MD5 collision in X509 certificates

Anne & Lynn Wheeler lynn at garlic.com
Sat Mar 5 13:13:40 EST 2005


Victor Duchovni wrote:
> What is the significance of this? It seems I can get a certificate for
> two public keys (chosen, not given) while only proving posession of the
> first. Is there anything else? In what sense is the second public key
> useful to the attacker?

so three kinds of attacks on certificate contents ... the previously two 
mentioned

* identity theft
* privilege escalation

the other is possibly by the relying party against the key owner.

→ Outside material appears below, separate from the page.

{"formula": "a-SiO2 with 4.1 surface OH sites per nm²", "case": "band of the Si-O stretch of OH bonded to Si (mixed with the bend of OH bonded to Si; the higher in wavenumber of 2 such; one mode per cell) at the reacting site after the step O-H* + SiMe3Cl → O-SiMe3* + HCl, cell area 1.5 nm²", "xc": "r2SCAN+rVV10", "remark": "not checked against measurements; one small patch, and a learned potential made the glass; the product may have lower forms", "infrared band strength per cell for out-of-plane polarisation [km/mol]": 130}
{"formula": "β-Si3N4(0001) with 6.0 NH2 and 6.0 NH per nm²", "case": "band of the scissor of NH2 bonded to two Si (one mode per cell) at the reacting site after the step N-H* + MoF6 → N-MoF5* + HF, 1.5 nm² cell", "xc": "DFT (PBEsol)", "remark": "not checked against measurements; the product may have lower forms", "infrared band strength per cell for out-of-plane polarisation [km/mol]": 11}
{"formula": "otherwise H-terminated Si(110)", "case": "band of the bend of SiH bonded to Ge (mixed with the bend of SiH bonded to three Si; one mode per cell) at the reacting site after the step SiH3* → SiH* + H2(g) (at two bonded surface atoms (Ge-SiH3 and Ge-H)), cell area 1.3 nm²", "xc": "DFT (PBEsol)", "remark": "not checked against measurements; the product may have lower forms; rough, from few k-points", "I_IR per cell (in-plane, x + y) [km/mol]": 110}
{"formula": "OH-covered monoclinic HfO2(-111) (2.3 terminal OH nm⁻², 2.3 bridging OH nm⁻²)", "case": "band of the skeletal bend at W bonded to five F and two O (mixed with the Hf-F stretch of F bonded to Hf and W; skeletal bend at Hf bonded to F and six O; the 2nd highest in wavenumber of 3 such; 3 modes per cell) at the reacting site after the step O-H* + WF6 → O-WF5* + HF, cell area 1.3 nm²", "xc": "DFT (PBEsol)", "remark": "not checked against measurements; the product may have lower forms; less sure, as it couples to atoms that were held; rough, from few k-points", "I_IR per cell (in-plane, x + y) [km/mol]": 460}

in the early '90s identity certificates were all the rage. some problems 
were at the time the certification took place ... it might not be 
possible for the certification authority to determine all possible kinds 
of identity information that a relying party (at any point in the 
future) might require ... so there was a trend to overloading an 
identity certificate with all possible types of identity information on 
the off chance that something might be useful to some relying party in 
the future. this led to increasing realization that such collection of 
identity information might represent various kinds of privacy violation 
and you saw some retrenching to relying-party-only certificates in the 
mid-90s ... misc. relying-party-only certificates only containing an 
account number to be used in online/real-time transaction (note however, 
in online/real-time relying-party-only scenario it is also trivial to 
show that certificates are redundant and superfluous)
http://www.garlic.com/~lynn/subpubkey.html#rpo

the other thing in the 90s was trying to project a value proposition for 
certificates. there was a lot of FUD and confusion generated about the 
value of certificates to the point that it was frequently obscured that 
it was even necessary to have security and safety around the protection 
and use of the private key ... and/or that any form of 3-factor 
authentication was even involved in the access and use of the private 
key. To this day, you have people writing about using a digital 
certificate to create a digital signature.

So another value representation for digital certificates was that of 
non-repudiation. basically if the non-repudiation flag in a digital 
certificate was checked/marked ... then the relying party could assume 
non-repudiation on the part of the originating party. Again this is a 
scenario trying to represent the value of a digital certificate in place 
of the safety and security around the access and use of the private key.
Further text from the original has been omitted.